The RG33 incorporates design work that leverages the best expertise from four decades of designing mine-protected and mine-hardened vehicles in South Africa, and the company’s long history of providing high-survivability combat vehicles in the US.
The company’s facilities in the US are now producing RG33 vehicles to deliver US Marine Corps orders worth a total of US$291.2m for 531 Category I (4x4) and Category II (6x6) vehicles, including special operations and ambulance variants.
As well as the RG33, BAE Systems has two other vehicles in the MRAP programme.

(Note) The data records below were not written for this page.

Computed values

Crystal & Space group & Functional & Result \\
\hline
Sr-Ca-Ga compound SrCa$_{2}$Ga$_{3}$ & Cmmm & r2SCAN & resistivity–mean free path product along the worst axis 14.2 ×10⁻¹⁶ Ω m² \\
Ag-Al compound Ag$_{2}$Al & Pnma & r2SCAN & number of electrons in occupied 4d states per Ag atom 9.8; normalized first moment of the occupied Ag 4d projected density of states about E$_{F}$ -5.56 eV; number of electrons in occupied 3p states per Al atom 2.6; normalized first moment of the occupied Al 3p projected density of states about E$_{F}$ -3.73 eV \\
Yb-Hg-Sn compound YbHgSn & P6$_{3}$mc & r2SCAN & reflectance (λ = 450 nm) 66 %; reflectance (λ = 550 nm) 62 %; reflectance (λ = 633 nm) 52 %; reflectance (λ = 650 nm) 51 % \\
strontium phosphide (Sr$_{11}$P$_{10}$) & Immm & r²SCAN+rVV10 & energy spacing of the two uppermost valence bands 0.36 eV \\
Sc-Mg-Pt compound ScMg$_{2}$Pt$_{2}$ & Pmmn & r2SCAN & imaginary part of the interband dielectric function at 3 eV 8.9; imaginary part of the interband dielectric function at 5 eV 5.6 \\
LaY2Si6 & P6/mmm & r2SCAN & PDOS(E$_{F}$) of lanthanum 5d orbitals per eV per atom of La 0.64; PDOS(E$_{F}$) of lanthanum 4f orbitals per eV per atom of La 0.28; PDOS(E$_{F}$) of yttrium 4d orbitals per eV per atom of Y 0.64; PDOS(E$_{F}$) of silicon 3p orbitals per eV per atom of Si 0.37 \\
Ta3Pd7Au2 & I4/mmm & r2SCAN & real permittivity ε′ at 633 nm 17; imaginary relative permittivity (2nk) at 633 nm 25 \\
zirconium indium aluminum carbide (Zr$_{4}$InAlC$_{2}$) & P$\bar{6}$m2 & r2SCAN & N(E$_{F}$) 0.28 per eV per atom \\
YRh2In & Fm-3m & r2SCAN & reflectance trough wavelength 630 nm; minimum reflectance of the dip 41 % \\
La-Rh-Al compound La$_{2}$Rh$_{2}$Al & Cmce & r2SCAN & imaginary part of the interband dielectric function at 3 eV 15; imaginary part of the interband dielectric function at 5 eV 7.1 \\
Ba2PdBi3 & Pmm2 & r²SCAN+rVV10 & 11 component of the elastic stiffness tensor in Voigt notation 48.8 GPa; 12 component of the elastic stiffness tensor in Voigt notation 17.8 GPa; 13 component of the elastic stiffness tensor in Voigt notation 16.7 GPa; 22 component of the elastic stiffness tensor in Voigt notation 87.4 GPa; 23 component of the elastic stiffness tensor in Voigt notation 52.2 GPa; 33 component of the elastic stiffness tensor in Voigt notation 69.2 GPa \\
ytterbium manganese silicide (YbMn$_{2}$Si$_{2}$) & I4/mmm & r2SCAN & reflectance (λ = 450 nm) 45 %; reflectance (λ = 550 nm) 55 %; reflectance (λ = 633 nm) 50 %; reflectance (λ = 650 nm) 48 % \\
ZrNi5Al2 & I4/mmm & r2SCAN & imaginary part of the interband dielectric function at 0.5 eV 36; imaginary part of the interband dielectric function at 0.75 eV 34; imaginary part of the interband dielectric function at 1 eV 33; imaginary part of the interband dielectric function at 1.25 eV 23; imaginary part of the interband dielectric function at 1.5 eV 28; imaginary part of the interband dielectric function at 2 eV 32 \\
Pd-Sn compound Pd$_{5}$Sn & Cmme & r2SCAN & real permittivity ε′ at 633 nm -9.9; imaginary relative permittivity (2nk) at 633 nm 19 \\
PuBr$_{2}$Cl$_{4}$ & C2/m & r²SCAN+rVV10 & hole effective mass along b 1.0 m_0; m*$_{h}$,a 18 m_0 \\
yttrium cobalt chromium oxide (Y$_{2}$CoCrO$_{6}$) & P2$_{1}$/c & r²SCAN+U & J$_{s}$ 0.33 T \\
rubidium indium bromide (Rb$_{3}$InBr$_{6}$) & P2$_{1}$/c & r²SCAN+rVV10 & formation energy relative to the convex hull 31 meV per atom; cohesion energy 3.02 eV/atom; crystal density 3.86 g/cm^3 \\
Bi$_{14}$O$_{24}$Se & P1 & r²SCAN shifted to the HSE06 gap & n (λ = 589 nm, E at 9° to b) 2.33; refractive index at 589 nm in a direction 7° from the a axis 2.33; refractive index at 589 nm nearly normal to the ab plane 2.34 \\
calcium palladium platinum antimonide (Ca$_{2}$Pd$_{3}$PtSb$_{4}$) & P$\bar{4}$m2 & r2SCAN & reflectance trough wavelength 500 nm; minimum reflectance of the dip 32 % \\
Y-In compound Y$_{5}$In$_{3}$ & Cmmm & r2SCAN & PDOS(E$_{F}$) of yttrium 4d orbitals per eV per atom of Y 0.80; PDOS(E$_{F}$) of indium 5s orbitals per eV per atom of In 0.015; PDOS(E$_{F}$) of indium 5p orbitals per eV per atom of In 0.35 \\
hafnium ruthenium germanide (HfRuGe) & P$\bar{6}$2m & r2SCAN & number of electrons in occupied 5d states per Hf atom 3.0; normalized first moment of the occupied Hf 5d projected density of states about E$_{F}$ -3.00 eV; number of electrons in occupied 4d states per Ru atom 7.4; normalized first moment of the occupied Ru 4d projected density of states about E$_{F}$ -2.70 eV; number of electrons in occupied 4s states per Ge atom 1.2; normalized first moment of the occupied Ge 4s projected density of states about E$_{F}$ -9.97 eV \\
V-Mn-Ga compound V$_{6}$MnGa & Pm$\bar{3}$ & r2SCAN & mean atomic volume 13 Å3/atom \\
Fr2Fe2Cl7 & Cm & HSE06 & calculated minimum direct band gap 2.18 eV; calculated fundamental gap including spin–orbit effects 2.13 eV \\
Sr$_{2}$H$_{3}$Cl & P$\bar{3}$m1 & r²SCAN+SOC & valence-band spin splitting 0.00 meV; linear-in-k valence-band spin-splitting parameter 0.00 eV Å; energy separation of the spin-split conduction bands 0.00 meV; spin-splitting coefficient α$_{CB}$ 0.00 eV Å \\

In the most recent contract, BAE Systems Land Systems in South Africa, through its partnership with General Dynamics Land Systems Canada (GDLS-C), was awarded a $135 million order for 600 Category II RG31 Mk5E vehicles for the Marines. The vehicle is an extended version of the RG31 Mk5 currently in service and which has already proven to be highly effective against mines, IEDs and ballistic threats encountered by US and allied forces in Iraq and Afghanistan.
And with the recent acquisition of Armor Holdings, BAE Systems will be building 1,170 MRAPS vehicles based on the Caiman family of medium tactical vehicles following a $518.5 million order for 1,154 Category I and 16 Category II vehicles placed in July.

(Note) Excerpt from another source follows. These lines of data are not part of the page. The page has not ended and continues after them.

DFT results

We ran MACE-MPA-0 (machine-learned potential) on Co5Pd3SiGe3 (P3m1, no. 156) and found that its bulk elastic modulus is 160 GPa.
We ran MACE-MPA-0+D3(BJ) (machine-learned potential) on Sb2SSeI2 (Pmn2_1, no. 31) and found that its bulk elastic modulus is 23 GPa.
We ran MACE-MPA-0 (machine-learned potential) on MgZnO2 (R-3m) and found that its bulk elastic modulus is 161 GPa.
We ran rSCAN on L12 TiPd3 and found that its bulk elastic modulus is 201 GPa.
When CdTiH3F3 (Pmmm, no. 47) is calculated with SevenNet-l3i5 (machine-learned potential) (remark: doubtful: it relaxed to a cell whose proportions differ from the given one's by over 8%), the bulk elastic modulus is 28 GPa.
We ran optB88-vdW on CuAg (Pm-3m, no. 221) and found that its bulk elastic modulus is 116 GPa.
When Ru3Ir2NiCu2 (C222) is calculated with PET-OMat-S (machine-learned potential), the bulk elastic modulus is 241 GPa.
When Al5C3As (P63mc) is calculated with PET-MAD-S 1.6 (machine-learned potential), the bulk elastic modulus is 124 GPa.
We ran PET-OMat-S (machine-learned potential) on Hf3NbFe8 (P3m1, no. 156) and found that its bulk elastic modulus is 112 GPa.
When Ga5AlP5Sb (P3m1, no. 156) (keeping the Ga5AlAs5Sb lattice) is calculated with PET-OMat-S (machine-learned potential), the bulk elastic modulus is 40 GPa.
We ran SevenNet-l3i5 (machine-learned potential) on Pd3Cu3Si2 (Pmmm, no. 47) and found that its bulk elastic modulus is 156 GPa.
When α-BeSO4 is calculated with r2SCAN meta-GGA, the bulk elastic modulus is 36 GPa.
When Zn3SeTe2 (I-4m2, no. 119) is calculated with Stillinger-Weber (force field), the bulk elastic modulus is 67 GPa.
Experimentally, Cu (Fm-3m) has a bulk modulus of 138 GPa (293 K, 99.9% purity). When fcc Cu is calculated with DFT-LDA, the bulk elastic modulus is 202 GPa.
We ran PBE+D4 on CuPt-ordered In2PAs (R3m) and found that its bulk elastic modulus is 58 GPa.
We ran MACE-MPA-0+D3(BJ) (machine-learned potential) on Sn2Ge3SiN8 (C2, no. 5) and found that its bulk elastic modulus is 177 GPa.
We ran PET-MAD-S 1.6 (machine-learned potential) on AgSrN (P42/mmc) and found that its bulk elastic modulus is 74 GPa.
Experimentally, unstrained InN (Fm-3m) has a bulk modulus of 170 GPa. We ran MACE-MPA-0 (machine-learned potential) on rock-salt InN (Fm-3m) (on the lattice of ScN) and found that its bulk elastic modulus is 321 GPa.
When CsInS2 (I4/mcm) is calculated with DFT (PBEsol), the bulk elastic modulus is 24 GPa.
When Ga3In2N5 (R-3m, no. 166) is calculated with MACE-MPA-0 (machine-learned potential), the bulk elastic modulus is 188 GPa.
When TaSiC2 (R3m, no. 160) (keeping the TiSiC2 lattice) is calculated with PET-OMat-S (machine-learned potential), the bulk elastic modulus is 226 GPa.
When Al4Te2SeS (P3m1, no. 156) is calculated with PET-OMat-S+D3(BJ) (machine-learned potential), the bulk elastic modulus is 27 GPa.
As measured, NbAs (tetragonal, I41md) has a bulk modulus of 180 GPa (high-pressure XRD). We ran DFT (PBE) on NbAs (I41md) (on the lattice of NbP) and found that its bulk elastic modulus is 246 GPa.
In experiments on Ag (Fm-3m), the bulk modulus is 100.7 GPa (300 K). When fcc Ag is calculated with DFT (PBE), the bulk elastic modulus is 91 GPa.
We ran SevenNet-l3i5 (machine-learned potential) on IrCo2NiAl4 (Pmm2, no. 25) and found that its bulk elastic modulus is 194 GPa.
We ran DFT (PBEsol) on CsBaBr3 (Pnma) and found that its bulk elastic modulus is 15 GPa.
When HfZr3N4 (Cmmm, no. 65) is calculated with DFT (PBEsol), the bulk elastic modulus is 274 GPa.
When IrCu2Ni (P3m1, no. 156) is calculated with MACE-MPA-0 (machine-learned potential), the bulk elastic modulus is 194 GPa.
When marcasite-type RuSb2 is calculated with DFT (PBE), the bulk elastic modulus is 116 GPa.
We ran SevenNet-0 (machine-learned potential) on CsCl-type LaIn (Pm-3m, no. 221) and found that its bulk elastic modulus is 45 GPa.
We ran MACE-MPA-0 (machine-learned potential) on Mg2SeTe (R3m) and found that its bulk elastic modulus is 43 GPa.
When Ga2AlNP2 (P3m1, no. 156) is calculated with MACE-MPA-0 (machine-learned potential), the bulk elastic modulus is 89 GPa.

John Swift, MRAP Program Manager for BAE Systems, said: “It is our true privilege to be part of the MRAP team with our full understanding that saving lives tomorrow means delivering these highly survivable vehicles today.”
The view from the front line is that the MRAP vehicle is delivering. According to Marine Corps Brigadier General Michael Brogan: “They are giving troops a sense of confidence that spills into their mission. From a performance standpoint, it’s done its job. From a reliability standpoint, it’s exceeded its job.”